**EXERCISE BRIEF:** Please return only the lines from the one holding "r2SCAN+rVV10 gives AgCu2SbSe4" through the one holding "r2SCAN+rVV10 predicts that Cs2MgTe2", exactly as they appear in the records below, both ends included.

╭─ DATA

First-principles data

r²SCAN gives RhAl2 [Fd-3m] a formation energy of -0.85 eV per atom.
r2SCAN0 predicts that Ba11Sr4ScO16 [I4/mmm] has a formation energy of -2.77 eV per atom.
r2SCANh gives LiLaBi2 [P4/nmm] a formation energy of -0.95 eV per atom.
r2SCANh predicts that Ga24SnGe5O48 [P2/m] has a formation energy of -2.04 eV per atom.
r²SCAN predicts that KMg2Cd2As3 [R-3m] has a formation energy of -0.60 eV per atom.
r2SCAN+U gives pseudobrookite Fe2TiO5 a formation energy of -2.27 eV per atom. In the lab, it shows a formation enthalpy of -1753.5 kJ/mol, or -2.2717 eV/atom (pseudobrookite, 298 K).
r²SCAN gives Ba12V4O19 [C2] a formation energy of -2.87 eV per atom.
r²SCAN gives Hf2Zr3N4 [C2/m] a formation energy of -1.76 eV per atom.
r2SCAN+rVV10 predicts that NaGaGeS4 [P21/c] has a formation energy of -0.80 eV per atom.
r²SCAN gives Ca4Au3Ga [Pmm2] a formation energy of -0.75 eV per atom.
r2SCAN+rVV10 predicts that Ni7GeC32O32 [R3] has a formation energy of -0.58 eV per atom.
r²SCAN predicts that PbBiVO5 [C2/m] has a formation energy of -1.94 eV per atom.
r²SCAN predicts that Fe5Ge [P-3m1] has a formation energy of -0.05 eV per atom.
r2SCAN+rVV10 gives Na3GdBr6 [P21/c] a formation energy of -1.91 eV per atom.
r²SCAN predicts that Y5In2O [Pnma] has a formation energy of -1.09 eV per atom.
HSE06+D3 gives MgAl2Se2S2 [R-3m] a formation energy of -1.25 eV per atom.
r²SCAN gives HgGeS [P21/m] a formation energy of -0.12 eV per atom.
r²SCAN predicts that CuPdS2 [P42/mmc] has a formation energy of -0.35 eV per atom.
r2SCAN+D4 predicts that 2H-TaS2 (no spin) has a formation energy of -1.21 eV per atom. Measurements on TaS2 (P63/mmc) find a formation enthalpy of -354 kJ/mol, or -1.223 eV/atom (powder, Kubaschewski's thermochemical tables).
r2SCAN+rVV10 gives AgCu2SbSe4 [I-4] a formation energy of -0.17 eV per atom.
r2SCAN+rVV10 predicts that N2S3O2 [C2/c] has a formation energy of -0.16 eV per atom.
r2SCAN+rVV10 predicts that CsSb4O6I [P6/mmm] has a formation energy of -1.47 eV per atom.
r2SCAN+rVV10 predicts that Cs2MgTe2 [Ibam] has a formation energy of -1.29 eV per atom.
r²SCAN predicts that La2NiBi4 [P-4m2] has a formation energy of -0.74 eV per atom.
r²SCAN gives ordered BeSnAs0.5P1.5 [C2] a formation energy of -0.28 eV per atom.
r²SCAN predicts that Cu19Sn16 [P1] has a formation energy of 0.02 eV per atom.
r²SCAN gives Sc6C3Se2 [C2/m] a formation energy of -1.18 eV per atom.
r2SCAN+U gives Ho8Cr7O28(SO4) [I222] a formation energy of -2.82 eV per atom.
r2SCAN+rVV10 predicts that Sc6Pt5 [Immm] has a formation energy of -1.20 eV per atom.
r²SCAN predicts that Ta2WB2 [P4/mbm] has a formation energy of -0.73 eV per atom.
r2SCAN+D4 predicts that ZrGeTe [P4/nmm] has a formation energy of -0.91 eV per atom.
r²SCAN gives Bi8NiSi7O28 [P1] a formation energy of -2.07 eV per atom.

╰─

**SOLUTION TO THE EXERCISE:**
r2SCAN+rVV10 gives AgCu2SbSe4 [I-4] a formation energy of -0.17 eV per atom.
r2SCAN+rVV10 predicts that N2S3O2 [C2/c] has a formation energy of -0.16 eV per atom.
r2SCAN+rVV10 predicts that CsSb4O6I [P6/mmm] has a formation energy of -1.47 eV per atom.
r2SCAN+rVV10 predicts that Cs2MgTe2 [Ibam] has a formation energy of -1.29 eV per atom.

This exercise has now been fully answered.